3 Migrate an Oracle Data Hub Cloud Service Cluster to Oracle Cloud Infrastructure

These topics lists the steps to migrate an Oracle Data Hub Cloud Service cluster to Oracle Cloud Infrastructure.

Deploy the DataStax Cluster

Deploy nodes in Oracle Cloud Infrastructure as a stand-alone DDAC or DSE cluster by using the DataStax Oracle Cloud Infrastructure terraform templates that you receive from your sales professional. Deploying a stand-alone cluster first allows you to check your deployment and configuration, or perform any performance testing desired without touching your production cluster.

Stop Critical Services

Stop the DDAC/DSE services on all Oracle Cloud Infrastructure nodes by running either of the following commands:
sudo service dse stop
or
sudo service ddac stop

Add OCI Nodes as a New Data Center

Add the Oracle Cloud Infrastructure nodes as a new datacenter by following these instructions but stop before running the nodetool rebuild command. Since you're reusing nodes (i.e. this was a stand-alone cluster) the prerequisites listed are required.

Trigger Migration of Data

At this point you can migrate data.

If there is < 1 TB of data per node, it is quickest to use the nodetool rebuild command in the instructions linked above by SSH-ing onto each Oracle Cloud Infrastructure node. Note, this puts a load on the Data Hub nodes. We recommend that you run this on one node to gauge load and rebuild time. If the load on the existing cluster is reasonable and the time taken is not too long, gradually increase the number of nodes being rebuilt.

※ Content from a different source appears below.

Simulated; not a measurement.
{"formula": "Ba2AgScO4", "space_group": "P4/mmm", "property": "elastic stiffness", "method": {"name": "r²SCAN, from the stresses under strains of about 1% with the atoms relaxed, at 0 K", "program": "dft", "known_error": "In our tests of r²SCAN on semiconductors and insulators without moments, the bulk modulus was typically 6% from the measured one (167 crystals), and the shear modulus 4%, mostly too high (57)."}, "notes": ["The constants are the independent ones, in Voigt's notation, with x along a and y in the plane of a and b.", "The first three moduli are a polycrystal's, as Hill's means of Reuss's and Voigt's bounds, and they give the sound speeds and the Debye temperature. The hydrostatic bulk modulus is a single crystal's, in the limit of zero pressure. The minimum conductivity is Cahill's estimate of what vibrations alone would carry in the same solid fully disordered, at high temperature, and isn't the crystal's.", "An elastically stable crystal can still have unstable vibrations.", "The remaining notes are on the crystal's structure and ground state.", "r²SCAN puts Cu's and Ag's filled d levels too high, so such a compound's gap is typically 0.8 to 1.5 eV too narrow, and can close."], "caution": "Some of these results are doubtful; see the notes after them.", "values": {"bulk_modulus_GPa": 91.3, "shear_modulus_GPa": 35.9, "young_modulus_GPa": 95.2, "poisson_ratio": 0.33, "elastically_stable": true, "elastic_constants_GPa": {"C11": 171, "C12": 52.2, "C13": 45.7, "C33": 193, "C44": 15.2, "C66": 58.3}, "density_g_per_cm3": 5.71, "hydrostatic_bulk_modulus_GPa": 91.2, "bulk_modulus_bounds_GPa": [91.2, 91.4], "shear_modulus_bounds_GPa": [27.9, 43.9], "universal_anisotropy_index": 2.9, "bulk_over_shear_modulus": 2.55, "young_moduli_along_x_y_z_GPa": [150, 150, 174], "linear_compressibilities_along_x_y_z_per_TPa": [3.79, 3.79, 3.39], "longitudinal_sound_speed_km_per_s": 4.94, "transverse_sound_speed_km_per_s": 2.51, "mean_sound_speed_km_per_s": 2.81, "debye_temperature_K": 320, "minimum_lattice_thermal_conductivity_W_per_m_K": 0.81}, "structure": {"cell": {"a": 4.122, "c": 8.411}, "sites": [["Ag", "1a", 0, 0, 0], ["Ba", "2h", 0.5, 0.5, 0.2794], ["Sc", "1b", 0, 0, 0.5], ["O", "2e", 0, 0.5, 0.5], ["O", "2g", 0, 0, 0.2394]], "relaxed_in": "r²SCAN", "starting_structure": "a calculated one, made by putting other elements into a structure from the Materials Project or the Crystallography Open Database and relaxing it with the learned potential PET-OMat"}, "ground_state": {"method": "r²SCAN", "program": "dft", "energy_above_hull_meV_per_atom": 0, "magnetic_order": "none"}, "notes_on_the_results": {"notes": ["The crystal is so anisotropic that its polycrystal's shear modulus, and what follows from that, is only a rough guide."]}, "run_times": {"this_property": ["r²SCAN relaxation in a fixed cell for the elastic constants, 2 runs (8 atoms, 128 k-points, 5 steps): 10 s each on 16 vCPUs (AMD EPYC).", "r²SCAN relaxation in a fixed cell for the elastic constants, 3 runs (8 atoms, 128 k-points, 3 steps): 11 to 18 s each on 4 vCPUs (AMD EPYC), summing to 45 s.", "Together these used 8.3 vCPU-minutes."]}}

If there is > 1 TB of data per node or nodetool rebuild command was prohibitively slow, it is recommended to:

  1. Install the Oracle Cloud Infrastructure CLI on all Data Hub and Oracle Cloud Infrastructure nodes.
  2. Snapshot the data for each keyspace that needs to be migrated.
  3. Create a bucket in Oracle Cloud Infrastructure Object Storage.
  4. Copy the snapshots from the Data Hub nodes to the Oracle Cloud Infrastructure nodes using the Oracle Cloud Infrastructure CLI per the details provided below:
    • From each Data Hub node upload each snapshot to Oracle Cloud Infrastructure object storage by running a command like the one below. Values in <> are either determined by the snapshot command run above or the bucket name you choose.
      oci os object bulk-upload --bucket-name <bucket> \
      --src-dir /var/lib/cassandra/data/<keyspace_name>/<table_name-UUID>/snapshots/<snapshot_name> \
      --object-prefix <node_hostname>/<keyspace_name>/<table_name-UUID>/<snapshot_name>
    • On each Oracle Cloud Infrastructure node you can download all snapshots from the corresponding Data Hub node by running:
      oci os object bulk-download --bucket-name <bucket> \
      --download-dir <snapshot_tmp_dir> \
      --prefix <node_hostname>
  5. Finally, follow these instructions to restore the snapshot on the new nodes.

    Note:

    These operations need to be performed quicker than gc_grace_seconds (default 10 days) at the risk of deleted data reappearing.